Mesa (main): gallium: simplify VRAM uploads by adding PIPE_RESOURCE_FLAG_DONT_MAP_DIRECTLY
GitLab Mirror
gitlab-mirror at kemper.freedesktop.org
Mon Aug 9 12:35:33 UTC 2021
Module: Mesa
Branch: main
Commit: 59fe704c45df49a6c1937e1b25c921b9342e624a
URL: http://cgit.freedesktop.org/mesa/mesa/commit/?id=59fe704c45df49a6c1937e1b25c921b9342e624a
Author: Marek Olšák <marek.olsak at amd.com>
Date: Fri Aug 6 01:02:50 2021 -0400
gallium: simplify VRAM uploads by adding PIPE_RESOURCE_FLAG_DONT_MAP_DIRECTLY
When this flag is set, u_threaded_context will try not to map it directly
for better buffer placement.

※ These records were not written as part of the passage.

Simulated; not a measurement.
{"formula": "Ni6Ga2N", "space_group": "P4/mmm", "property": "electric field gradients and quadrupole couplings", "method": {"name": "r²SCAN", "program": "our DFT code", "known_error": "In our tests on 74 crystals, none a known magnet or with a U, 83 quadrupole couplings lay typically 10% from the measured ones, but small ones can be far off, and in four salts with nearly degenerate d orbitals Fe's Mössbauer splittings were mostly 1.6 to 3 times too large."}, "notes": ["The gradients are for atoms at rest. Vzz is the tensor's principal value of largest size. A coupling is the size of eQVzz/h, for the isotope's tabulated quadrupole moment Q (Stone, IAEA, INDC(NDS)-0833, 2021). A site's number counts its element's sites in the structure's order.", "The gradients are those of the magnetic state, whose order, uneven filling of the orbitals or slight distortion can give a site a gradient or an asymmetry that the structure's symmetry forbids. Where it makes a site's atoms differ, the largest is given. An NQR line leaves out the hyperfine field of that order, which would split it."], "caution": "Some of these results are doubtful; see the notes after them.", "structure": {"cell": {"a": 3.67, "c": 7.223}, "sites": [["Ni", "2e", 0, 0.5, 0.5], ["Ni", "2f", 0, 0.5, 0], ["Ni", "2g", 0, 0, 0.259], ["Ga", "2h", 0.5, 0.5, 0.2712], ["N", "1a", 0, 0, 0]], "relaxed_in": "r²SCAN", "starting_structure": "a calculated one, made by putting other elements into a structure from the Materials Project or the Crystallography Open Database and relaxing it with the learned potential PET-OMat"}, "values": {"sites": {"Ni1": {"Vzz_1e21_V_per_m2": -4.49, "asymmetry": 0.35, "isotope": "61Ni", "quadrupole_coupling_size_MHz": 17.6, "highest_NQR_line_MHz": 8.96}, "Ni2": {"Vzz_1e21_V_per_m2": -2.45, "asymmetry": 0.4, "isotope": "61Ni", "quadrupole_coupling_size_MHz": 9.6, "highest_NQR_line_MHz": 4.93}, "Ni3": {"Vzz_1e21_V_per_m2": 2.16, "asymmetry": 0.0, "isotope": "61Ni", "quadrupole_coupling_size_MHz": 8.45, "highest_NQR_line_MHz": 4.23}, "Ga": {"Vzz_1e21_V_per_m2": 0.85, "asymmetry": 0.0, "Vzz_axis": "along c", "isotope": "69Ga", "quadrupole_coupling_size_MHz": 3.53, "highest_NQR_line_MHz": 1.77}, "N": {"Vzz_1e21_V_per_m2": 1.68, "asymmetry": 0.0, "isotope": "14N", "quadrupole_coupling_size_MHz": 0.828, "highest_NQR_line_MHz": 0.621}}}, "ground_state": {"method": "r²SCAN", "program": "our DFT code", "energy_above_hull_meV_per_atom": 66, "magnetic_order": "ferromagnetic", "kind_of_order_is_decided_in_this_method": false}, "notes_on_the_results": {"notes": ["By Löwdin's projections, Ga's p orbital along the axis of Vzz holds 0.85 electrons, and the two across it 0.87 each on average. These counts move charge from anions to cations, so they compare only between sites with like neighbours, and to about 0.03 electron. In our tests an imbalance of under 0.2 electron followed the gradient poorly.", "The gradient at Ni1, Ni2 and Ni3 is less sure than the known error says. In our repeats of gradients over 0.3 × 10²¹ V/m² that passed our other checks, our DFT code's and VASP's sizes differed by over a quarter at 17 of 48 sites of Ni and 12 of 44 of Ir, against 4% of all others.", "At Ni1, Ni2, Ni3 and N, a coarser mesh of k-points may change the gradient by up to a quarter, or by 0.04 × 10²¹ V/m² where it is small.", "The remaining notes are on the crystal's structure and ground state.", "The magnetic order is undecided, since the lowest states are too close to rank with confidence. DFT often gives a metal weak moments that the real one lacks, so this one's may not be real."]}, "run_times": {"this_property": ["Our DFT code, r²SCAN single point with electric field gradients, 2 runs (9 atoms, spin-polarised): 2.3 min (1,960 k-points) and 2.5 min (3,872 k-points) on 16 vCPUs (AMD EPYC).", "Our DFT code, r²SCAN single point (9 atoms, 968 k-points, spin-polarised): 2.6 min on 4 vCPUs (AMD EPYC).", "Together these used 87 vCPU-minutes."]}}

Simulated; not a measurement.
{"formula": "Cs8Au2S3", "space_group": "Cmmm", "property": "orbital make-up of the electronic states", "method": {"name": "r²SCAN+rVV10, with Löwdin's projections of the states", "program": "our DFT code", "known_error": "In our tests on 61 crystals, our DFT code and VASP agreed within 0.05 eV on a centre and 1 point on a share nine times in ten, but another choice of orbitals often changes a share by 10 to 60% of itself, and typically moves a centre by 0.1 eV, or by 0.3 for an early metal's d and 0.7 for a metal's p."}, "notes": ["Our DFT code projects the states on free atoms' orbitals, made orthogonal by Löwdin's method, and our own script averages over energy, so counts and shares are approximate.", "A shell's centre is the mean energy of the middle 80% of its filled states, over all its element's atoms, and its marks are the means around their 10% and 90% points. Its count includes its share of the bonds, so a formally empty shell has one too.", "Energies are from the valence-band top, and states are counted down to −12 eV, or −17 for Cs 5p and S 3p. A shell may have gaps between its marks, so its centre is a mean and needn't be a level. Weight in a distant band can pull a mark far out, and the centre too.", "The shares of the highest filled and the lowest empty state are means over any states that are degenerate with them. Those within 0.3 eV can differ, since a flatter band nearby can outweigh that state.", "The empty d shell of Cs isn't projected on, so the other atoms' shares take in part of that weight.", "These states are calculated without spin–orbit coupling, which would split Au 5d and Cs 5p.", "The remaining notes are on the crystal's structure and ground state.", "The gap in r²SCAN+rVV10 is typically 20 to 30% too narrow, by our tests."], "caution": "Some of these results are doubtful; see the notes after them.", "structure": {"cell": {"a": 11.86, "b": 16.757, "c": 5.791}, "sites": [["Cs", "4i", 0, 0.1218, 0], ["Cs", "4i", 0, 0.3926, 0], ["Cs", "8q", 0.2338, 0.388, 0.5], ["Au", "4j", 0, 0.2437, 0.5], ["S", "2c", 0.5, 0, 0.5], ["S", "4g", 0.2234, 0, 0]], "relaxed_in": "r²SCAN+rVV10", "starting_structure": "a calculated one from the Alexandria database"}, "values": {"filled_shells": {"Cs 5p": {"electrons_per_atom": 6.0, "centre_eV": -8.73, "lower_mark_eV": -9.2, "upper_mark_eV": -8.2}, "Au 5d": {"electrons_per_atom": 10.0, "centre_eV": -2.89, "lower_mark_eV": -2.9, "upper_mark_eV": -2.8}, "S 3p": {"electrons_per_atom": 5.4, "centre_eV": -0.46, "lower_mark_eV": -0.8, "upper_mark_eV": -0.1}}, "shares_within_0.3_eV_of_the_valence_band_top_percent": {"S 3p": 90, "the rest": 9}, "shares_within_0.3_eV_of_the_conduction_band_bottom_percent": {"S 3p": 5, "the rest": 95}, "shares_of_the_highest_filled_state_percent": {"S 3p": 89, "the rest": 11}, "shares_of_the_lowest_empty_state_percent": {"S 3p": 4, "the rest": 96}}, "ground_state": {"method": "r²SCAN+rVV10", "program": "our DFT code", "energy_above_hull_meV_per_atom": 81, "magnetic_order": "none"}, "notes_on_the_results": {"notes": ["The highest energy at which Cs 5p holds most of the states is −8.11 eV, and the next band begins 5.15 eV above that.", "The rest of the states lies in shells that aren't named, such as most elements' outer s, or in no orbital, as between the atoms. At the conduction-band bottom it is so large that the named shells are a poor description. Most metals' empty p shells aren't projected on, so their neighbours' counts and shares take in part of that weight."]}, "run_times": {"this_property": ["Our DFT code, r²SCAN+rVV10 single point with density of states (13 atoms, 45 k-points, 360-point k-mesh for the density of states): 46 s on 16 vCPUs (Intel Xeon)."]}}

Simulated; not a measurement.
{"formula": "C16H24Mn2N2O10", "space_group": "P-1", "property": "altermagnetism and spin splitting", "method": {"name": "r²SCAN+rVV10", "program": "dft", "known_error": "Its classing of a given order agreed with a second analysis for all 137 antiferromagnets in our tests, so it is as sure as the calculated order and structure."}, "notes": ["The remaining notes are on the crystal's structure and ground state.", "Without a U, the gap in r²SCAN+rVV10 of a compound with moments on an open d shell can be several times too narrow.", "r²SCAN+rVV10 can choose the wrong magnetic order, or give one to a crystal that really has none."], "structure": {"cell": {"a": 6.412, "b": 7.955, "c": 10.248, "alpha": 100.66, "beta": 102.93, "gamma": 105.63}, "sites": [["N", "2i", 0.0508, 0.2819, 0.0418], ["H", "2i", 0.0184, 0.5108, 0.8386], ["H", "2i", 0.06, 0.4021, 0.3783], ["H", "2i", 0.051, 0.9889, 0.7633], ["H", "2i", 0.2553, 0.205, 0.83], ["H", "2i", 0.2442, 0.6479, 0.9893], ["H", "2i", 0.2454, 0.4579, 0.6912], ["H", "2i", 0.1829, 0.7308, 0.8404], ["H", "2i", 0.3431, 0.491, 0.1672], ["H", "2i", 0.2493, 0.0463, 0.9296], ["H", "2i", 0.2837, 0.2914, 0.225], ["H", "2i", 0.3958, 0.5508, 0.584], ["H", "2i", 0.3921, 0.2962, 0.0808], ["Mn", "2i", 0.3982, 0.9693, 0.3541], ["C", "2i", 0.0218, 0.8393, 0.0813], ["C", "2i", 0.039, 0.4165, 0.4821], ["C", "2i", 0.1091, 0.6483, 0.9035], ["C", "2i", 0.1431, 0.0961, 0.8579], ["C", "2i", 0.1479, 0.7505, 0.5205], ["C", "2i", 0.2598, 0.4342, 0.5859], ["C", "2i", 0.281, 0.3434, 0.1331], ["C", "2i", 0.3357, 0.2707, 0.5562], ["O", "2i", 0.1448, 0.7891, 0.4063], ["O", "2i", 0.2299, 0.896, 0.1452], ["O", "2i", 0.2876, 0.1842, 0.4309], ["O", "2i", 0.2976, 0.8351, 0.6342], ["O", "2i", 0.4496, 0.2341, 0.6578]], "relaxed_in": "r²SCAN+rVV10", "starting_structure": "a measured one from the Crystallography Open Database"}, "values": {"is_altermagnet": false, "largest_spin_moment_within_a_sphere_μB": 4.02}, "ground_state": {"method": "r²SCAN+rVV10", "program": "dft", "energy_above_hull_meV_per_atom": 122, "magnetic_order": "antiferromagnetic"}, "notes_on_the_results": {"notes": ["In the calculated order, spins are opposed in all of the Mn–Mn pairs at 2.87 Å. The real crystal's pattern can be another.", "It isn't an altermagnet, since an inversion takes one spin's atoms to the other's, which makes the two spins' bands the same at every k-point. None of the orders that were searched is one."]}}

It's set by drivers when visible VRAM is too
small.
Reviewed-By: Mike Blumenkrantz <michael.blumenkrantz at gmail.com>
Reviewed-by: Pierre-Eric Pelloux-Prayer <pierre-eric.pelloux-prayer at amd.com>
Part-of: <https://gitlab.freedesktop.org/mesa/mesa/-/merge_requests/12257>
---
src/gallium/auxiliary/util/u_threaded_context.c | 7 ++---
src/gallium/auxiliary/util/u_threaded_context.h | 6 -----
src/gallium/drivers/radeonsi/si_buffer.c | 35 +++++++++----------------
src/gallium/drivers/radeonsi/si_pipe.h | 1 -
src/gallium/include/pipe/p_defines.h | 1 +
5 files changed, 15 insertions(+), 35 deletions(-)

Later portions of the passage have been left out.